While I’m on snowfall statistics, in the winter of 1943 or ’44 at Mount Waterman, where I was skiing during a short break from the Navy, a big blizzard hit at about lunchtime. It is less than 50 airline miles from the Los Angeles city hall and that blizzard dropped 24 feet, not inches, of snow on the mountain in 24 hours. I barely got off in time to get back to the base.

Half a dozen cars didn’t leave in time and it would be April before they were dug out. The heavy, wet snow crushed the tops of the cars right down to the back of the driver’s seat and all four tires had exploded from the weight of the snow.

But the all-time greatest statistic that I know about for snowfall is at a ski resort was at Mount Baker, in the North Cascades of Washington. Several years ago, it snowed 99 feet in one winter … feet!

Just imagine what that much snow would to do your ski resort besides make it impossible to operate. Where would you put all the snow? In late April, the snow banks around the parking lots were still over 60 feet high.

Statistically speaking, one person out of 93 will get seriously injured while skiing. They will break an ankle, tear the cartilage in a knee, a wrist or an arm, or dislocate a shoulder.

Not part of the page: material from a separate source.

we found values on oxides' faces unsound, and stopped counting them). With the guest kept on the wire's face those were 9 of 13 and 9 of 11. Most of the measurements are loose, and a bare face can be far more reactive than a real one.", "with_the_guest_on_the_face_of_the_wire": {"form": "in place of Si, 0.2 Å beyond the outermost plane of the face of CoSi2", "r²SCAN": {"site_without_the_guest": {"neighbours": "3 Co at a mean 2.27 Å and 3 Si at a mean 2.60 Å"}, "guest_to_neighbours_A": {"Co": [2.2, 2.2, 2.2], "Si": [2.77, 2.77, 2.77]}, "largest_move_of_the_host_A": 0.12, "guest_Bader_charge_e": -0.59, "change_in_work_function_eV": -0.05, "segregation_energy_eV": -2.02}, "change_in_work_of_separation_eV_per_guest": {"r²SCAN": -1.47, "PBEsol": -1.32, "RPBE": -1.42}, "at_this_coverage": {"r²SCAN": {"J_m2": -0.28, "percent_of_the_clean_work": -7.1}}, "agreement": "The methods agree on the sign. In r²SCAN, PBEsol and RPBE it lowers the work of this parting, which isn't the easiest. They span 0.15 eV, or 10% of the largest."}, "with_the_guest_on_the_face_of_the_other_material": {"form": "1.6 Å beyond the outermost plane of the face of Ru, with one Si site left empty on the other face", "r²SCAN": {"site_without_the_guest": {"neighbours": "3 Co at a mean 2.27 Å and 3 Si at a mean 2.60 Å"}, "guest_to_neighbours_A": {"Ru": [2.29, 2.29, 2.29]}, "largest_move_of_the_host_A": 0.15, "guest_Bader_charge_e": -0.52, "change_in_work_function_eV": 0.11, "segregation_energy_eV": -2.41}, "change_in_work_of_separation_eV_per_guest": {"r²SCAN": -1.87, "PBEsol": -1.65, "RPBE": -2.0}, "at_this_coverage": {"r²SCAN": {"J_m2": -0.35, "percent_of_the_clean_work": -9.1}}, "agreement": "The methods agree on the sign. In r²SCAN, PBEsol and RPBE it lowers the work of separation of the interface. They span 0.35 eV, or 18% of the largest."}, "notes_on_the_results": {"doubts": ["The clean CoSi2 parts more easily within itself, so this isn't where the joint would break, and its own atoms may also gain by staying on the other face."]}}, "structure": {"about": "The lowest form at the interface, relaxed in r²SCAN, in Å, from the guest outwards. The interface is normal to z.", "cell": [[9.396, 3.255, 0.0], [-7.517, 6.51, 0.0], [5.638, -1.085, 23.791]], "atoms": "S 0.00 0.00 0.00; Co 0.03 -1.93 -1.16; Co -1.69 0.94 -1.17; Co 1.66 0.99 -1.16; Ru 1.40 0.99 1.53; Ru 0.16 -1.71 1.53; Ru -1.56 0.72 1.53; Si -2.01 -1.19 -1.90; Si 2.04 -1.14 -1.90; Si -0.03 2.34 -1.90; Si -1.74 -3.04 -0.25; Si -1.76 3.03 -0.25; Si 3.50 0.01 -0.25; Si 1.80 -3.01 -0.29; Si -3.51 -0.06 -0.29; Si 1.71 3.07 -0.29; Ru -2.67 -1.82 1.64; Ru 2.91 -1.41 1.64; Ru -0.24 3.23 1.65; Ru 0.00 0.00 3.69; Si 0.01 -2.16 -3.40; Si -1.87 1.07 -3.40; Si 1.87 1.09 -3.40; Co -3.88 -2.23 -0.77; Co 3.88 -2.24 -0.77; Co 0.01 4.48 -0.77; Ru -2.68 -0.24 3.71; Ru 1.55 -2.20 3.71; Ru 1.13 2.44 3.71; Ru -1.58 2.26 3.69; Ru -1.16 -2.50 3.69; Ru 2.75 0.24 3.69; Si 0.03 -4.28 -1.71; Si -3.72 2.11 -1.71; Si 3.69 2.17 -1.71; Ru 4.14 1.19 1.69; Ru -3.10 2.99 1.69; Ru -1.03 -4.18 1.69; Ru -4.27 0.48 1.79; Ru 1.72 -3.94 1.79; Ru 2.55 3.46 1.79; Co -1.93 -1.12 -4.12; Co 0.00 2.23 -4.12; Co 1.94 -1.11 -4.12; Si 0.00 0.00 -4.86; Si -3.82 -2.19 -3.23; Si 3.81 -2.21 -3.23; Si 0.01 4.40 -3.23; Co -5.64 1.09 -0.63; Ru 5.64 -1.08 1.03; Co -3.78 2.16 -4.00; Si 5.64 -1.08 -1.72; Ru -1.40 0.67 5.82; Ru 0.12 -1.54 5.82; Ru 1.27 0.88 5.82; Ru 4.37 -1.95 3.74; Ru -4.30 2.05 3.80; Ru 3.93 2.70 3.80; Ru 0.38 -4.76 3.80; Si -1.87 -3.29 -4.83; Si -1.91 3.27 -4.83; Si 3.79 0.02 -4.83; Si -3.79 0.01 -4.85; Si 1.89 -3.28 -4.85; Si -5.64 1.09 -3.15; Ru -2.59 -1.84 5.86; Ru 2.89 -1.33 5.86; Ru -0.29 3.17 5.86; Ru 5.52 0.45 3.74; Si -1.89 -1.09 -6.40; Si 0.01 2.18 -6.40; Si 1.88 -1.09 -6.40; Co -5.63 -1.05 -4.00; Co 5.64 -1.08 -4.00; Ru -4.13 0.41 5.74; Ru 1.71 -3.78 5.74; Ru 2.42 3.37 5.74; Co 0.00 0.00 -7.13; Ru 4.08 1.12 5.83; Si -3.76 2.16 -6.34; Co -1.88 -3.26 -7.11; Co -1.88 3.27 -7.11; Co 3.77 0.00 -7.12; Co -3.77 0.00 -7.14; Ru 7.03 -1.74 3.74; Si -1.88 1.09 -7.86; Si 0.00 -2.18 -7.86; Si 1.89 1.09 -7.86; Ru 4.51 -3.53 5.83; Ru 5.64 -1.08 5.90; Ru -2.73 -0.16 7.86; Ru 1.51 -2.28 7.86; Ru 1.23 2.44 7.86; Ru -1.64 2.22 7.90; Ru -1.10 -2.53 7.90; Ru 2.74 0.31 7.90; Ru 0.00 0.00 8.48; Si 5.64 -1.08 -6.33; Si -5.64 -1.08 -6.34; Co -7.49 2.15 -4.00; Si -7.49 0.02 -4.85; Si -3.76 -2.17 -7.92; Si 3.76 -2.17 -7.92; Si 0.00 4.35 -7.92; Ru -4.43 1.97 7.75; Ru 0.51 -4.82 7.75; Ru 3.92 2.85 7.75; Ru 4.28 -2.04 8.01; Si 0.00 0.00 -9.41; Co -5.63 3.24 -7.15; Ru 5.49 0.57 8.01; Si -5.64 1.09 -7.93; Si -7.51 2.17 -6.34; Si -1.99 -1.27 9.81; Si -0.10 2.36 9.81; Si 2.10 -1.09 9.81; Si -1.91 -3.26 -9.41; Si -1.87 3.28 -9.41; Si 3.77 -0.03 -9.41; Si -3.79 -0.02 -9.44; Ru 8.32 -0.84 5.83; Co -7.51 0.02 -7.14; Co -1.92 1.11 -10.15; Co 1.92 1.11 -10.15; Co 0.00 -2.22 -10.15; Co -1.85 0.99 10.30; Co 0.08 -2.10 10.30; Co 1.78 1.11 10.30; Si 3.80 1.95 9.83; Ru 7.15 -1.78 8.01; Si 1.88 -1.08 -10.86; Si -1.88 -1.09 -10.86; Si 0.00 2.17 -10.86; Co -3.79 -2.20 -10.25; Si 0.00 0.00 11.27; Si 5.64 -1.08 9.82; Si 3.93 -4.19 9.83; Si -5.60 3.24 -9.44; Co 3.82 -2.17 10.70; Co -5.64 1.09 10.14; Co -3.71 4.33 -10.25; Co -5.64 1.08 -10.26; Si -3.78 0.02 11.26; Si 1.88 -3.28 11.26; Si 1.91 3.27 11.26; Si -3.78 2.18 -11.05; Si 3.71 -0.01 11.40; Si -7.52 0.04 -9.44; Co 5.61 1.03 10.70; Si -5.61 -1.07 -11.05; Si 5.64 -1.08 -11.10; Si 5.67 -3.30 11.40; Co 7.49 -2.12 10.70; Si 9.18 -1.01 9.83; Si -7.52 2.15 -11.05; Si 7.54 0.05 11.40; Co -9.41 1.13 -10.25"}, "run_times": ["relaxations with the learned potential PET-MAD, which propose the guest's sites, 3 runs (96 to 157 atoms): 55 to 273 s each on 16 vCPUs (AMD EPYC, Intel Xeon).", "r²SCAN relaxation, 12 runs (96 to 157 atoms): 67 to 1,422 s each on 8 vCPUs (AMD EPYC, Intel Xeon).", "r²SCAN single point, with a search for lower electronic states, in the DFT code, 2 runs (96 atoms): 477 to 478 s each on 8 vCPUs (AMD EPYC).", "PBEsol stresses of the perfect crystal, for its lattice, in the DFT code (3 atoms): 6 s on 16 vCPUs (AMD EPYC).", "PBEsol single point, with a search for lower electronic states, in the DFT code, 2 runs (96 atoms): 164 to 176 s each on 8 vCPUs (AMD EPYC).", "RPBE stresses of the perfect crystal, for its lattice, in the DFT code (3 atoms): 6 s on 16 vCPUs (AMD EPYC).", "RPBE single point, with a search for lower electronic states, in the DFT code, 2 runs (96 atoms): 163 to 199 s each on 8 vCPUs (AMD EPYC).", "r²SCAN single point, with a search for lower electronic states, in the DFT code, 2 runs (157 atoms): 1,094 to 1,864 s each on 16 vCPUs (AMD EPYC).", "r²SCAN single point, with a search for lower electronic states, in the DFT code, 8 runs (157 atoms): 57 to 86 s each on one H100.", "PBEsol single point, with a search for lower electronic states, in the DFT code, 3 runs (157 atoms): 27 s each on one H100.", "PBEsol single point, with a search for lower electronic states, in the DFT code (157 atoms): 26 s on one H200.", "RPBE single point, with a search for lower electronic states, in the DFT code, 3 runs (157 atoms): 28 to 34 s each on one H100.", "RPBE single point, with a search for lower electronic states, in the DFT code (157 atoms): 28 s on one H200.", "r²SCAN relaxation (157 atoms): 15 s on one H200.", "r²SCAN relaxation, 2 runs (157 atoms): 15 to 21 s each on one H100.", "r²SCAN relaxation (157 atoms): 1,405 s on 16 vCPUs (Intel Xeon).", "PBEsol single point, with a search for lower electronic states, in the DFT code (157 atoms): 888 s on 16 vCPUs (Intel Xeon).", "RPBE single point, with a search for lower electronic states, in the DFT code (157 atoms): 1,054 s on 16 vCPUs (Intel Xeon)."]}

But even 99.9 percent of the injured return to the sport as soon as the doctor, wife, or husband says it’s OK to go again.

In my case, I’ve torn the rotator cuff in each shoulder as well as crushed the T-4 disc in my back, but I’ve been at it since 1937 and I have at least another 15 years left in my tired, old body to chase freedom on the side of a hill.

And there is no statistic on freedom because freedom is man’s basic instinct.